▶ **Brief 1**
Check each statement against the text on AI opponents below. Answer yes if it agrees or no if it does not, and quote the deciding words verbatim.
(a) Opponents usually keep their cities heavily defended early in the game.
(b) Enemies send pioneers near the writer's territory even during a war with the writer.
(c) Opponents found their new cities with soldiers in place.
▶ **Brief 2**
Extract the answers to these questions from the text on AI opponents.
(a) Where had the writer already posted the issues?
(b) What has the writer stopped building?
(c) How many goodie huts did the AI sovereign ignore?

▶ **Text excerpt**
▼

The AI

Just some issues I've noticed with the AI (I posted this in a reply on another forum, but I thought it might get lost in all the other posts):

 

It's really easy to conquer an opponent's city early in the game, they usually leave their cities lightly defended or not at all.

 

The opponents also start new cities without any soldiers.  I've stopped building pioneers, I just follow the opponent's pioneers around, and then take their new settlements.  Even when I'm at war with them, my enemies send fresh pioneers near my territory and start new undefended settlements.

 

Do the AI opponents have different goodie huts than we do?  I started a new game and ran into an opponent.  I moused over the AI sovereign and it said he was looking for "empty crates" or something, but he then proceeded to ignore 3 goodie huts (he actually went between them) and went off somewhere else.  Needless to say I was happy to then get the goodies huts myself, but I don't think that a very intelligent opponent.

▲

▶ **Raw data**

▼

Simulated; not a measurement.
{"material": "amorphous Co₇₇B₂₃", "nominal_atomic_percent": {"B": 23.0, "Co": 77.0}, "how_its_cells_were_made": "The learned potential PET-OMat-S 1.0 cooled 4 melts of about 100 atoms (starting temperature 2400 to 2600 K) at 66 to 72 K/ps, with its pressure corrected to DFT's, to 45% of their starting temperature, and then to 300 K in a few ps. VASP, in r²SCAN at one k-point, with collinear spin from a ferromagnetic start, then relaxed each glass's atoms and volume at 0 K. So fast a quench leaves more disorder than a real glass has, and the composition may really crystallise or unmix.", "cell": "Number 2 of 4. One cell's values scatter about the glass's.", "atoms_in_the_cell": {"B": 23, "Co": 77}, "structure": {"method": "A learned potential's quench, relaxed in r²SCAN by VASP.", "cubic_cell_side_angstrom": 9.85, "positions_angstrom": {"B": [[8.05, 1.3, 5.9], [0.61, 7.84, 9.17], [0.17, 6.46, 6.44], [7.31, 7.2, 9.26], [5.82, 8.91, 6.44], [5.79, 5.67, 3.85], [5.62, 5.15, 7.23], [2.07, 2.69, 2.5], [6.04, 8.82, 3.12], [0.95, 3.83, 5.53], [1.66, 4.17, 8.74], [1.41, 5.41, 1.69], [8.37, 5.77, 6.73], [7.34, 2.79, 2.65], [4.15, 5.16, 3.44], [2.49, 0.8, 8.99], [5.21, 1.83, 4.6], [4.69, 4.19, 0.35], [9.16, 1.12, 9.64], [8.85, 8.45, 3.84], [1.37, 2.03, 5.49], [6.19, 0.15, 0.94], [2.65, 9.06, 0.98]], "Co": [[5.08, 3.39, 6.1], [8.89, 3.32, 9.33], [1.01, 2.03, 8.98], [3.98, 7.51, 0.55], [3.7, 4.74, 7.82], [6.69, 3.83, 0.79], [0.1, 4.58, 7.4], [4.05, 1.78, 7.74], [5.61, 8.43, 8.66], [4.04, 7.01, 7.52], [6.83, 5.22, 5.5], [8.58, 1.17, 3.35], [1.31, 3.62, 0.86], [1.66, 6.29, 8.18], [1.93, 5.59, 5.84], [0.75, 9.62, 0.38], [4.73, 9.59, 4.54], [2.63, 8.51, 3.01], [7.93, 1.58, 8.1], [3.43, 1.59, 5.51], [5.79, 7.45, 5.15], [2.42, 6.13, 3.29], [2.42, 8.57, 8.76], [1.31, 1.34, 3.62], [4.64, 7.31, 3.12], [2.18, 9.56, 4.96], [7.6, 1.64, 0.93], [7.26, 7.14, 3.29], [5.99, 1.11, 6.41], [2.19, 3.23, 6.97], [6.23, 7.86, 1.09], [9.65, 0.05, 5.33], [6.17, 1.11, 2.93], [9.31, 5.21, 4.97], [5.54, 5.88, 9.27], [3.39, 4.01, 2.01], [5.4, 3.53, 3.25], [9.75, 2.14, 6.88], [4.45, 9.53, 2.0], [3.27, 2.97, 9.46], [9.0, 7.28, 8.03], [3.24, 7.57, 5.22], [7.78, 3.52, 6.81], [4.15, 0.08, 9.64], [6.67, 6.93, 7.26], [1.86, 0.72, 7.1], [3.78, 1.68, 3.13], [8.38, 7.5, 5.56], [7.72, 5.18, 8.6], [9.64, 6.35, 2.66], [0.95, 4.18, 3.29], [0.16, 1.71, 1.56], [5.33, 5.57, 1.78], [2.97, 5.46, 0.16], [7.84, 9.25, 2.17], [0.76, 7.45, 4.54], [8.99, 7.71, 0.75], [7.71, 9.24, 7.05], [2.52, 1.25, 1.2], [4.37, 5.51, 5.43], [7.68, 5.89, 1.12], [9.79, 9.69, 8.04], [5.04, 2.09, 0.99], [9.37, 2.8, 4.64], [1.3, 8.16, 6.73], [7.03, 2.68, 4.73], [8.96, 3.83, 1.76], [0.1, 5.52, 0.01], [5.98, 0.92, 8.8], [7.57, 4.76, 3.27], [7.2, 9.48, 4.7], [2.97, 3.7, 4.46], [1.56, 7.34, 1.07], [3.9, 9.34, 6.91], [7.81, 9.32, 9.5], [5.86, 3.34, 8.48], [0.43, 9.1, 2.68]]}}, "density": {"method": "The volume that VASP's r²SCAN gave after the learned potential's quench.", "known_error": "Against 31 measured amorphous metals it was 3% high on average, and its root-mean-square error in a change was 9%.", "g_per_cm3": 8.32}}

▲

▶ **Answer 1**
(a) No: "they usually leave their cities lightly defended or not at all."
(b) Yes: "Even when I'm at war with them, my enemies send fresh pioneers near my territory".
(c) No: "The opponents also start new cities without any soldiers."

▶ **Answer 2**
(a) In a reply on another forum.
(b) Pioneers.
(c) Three.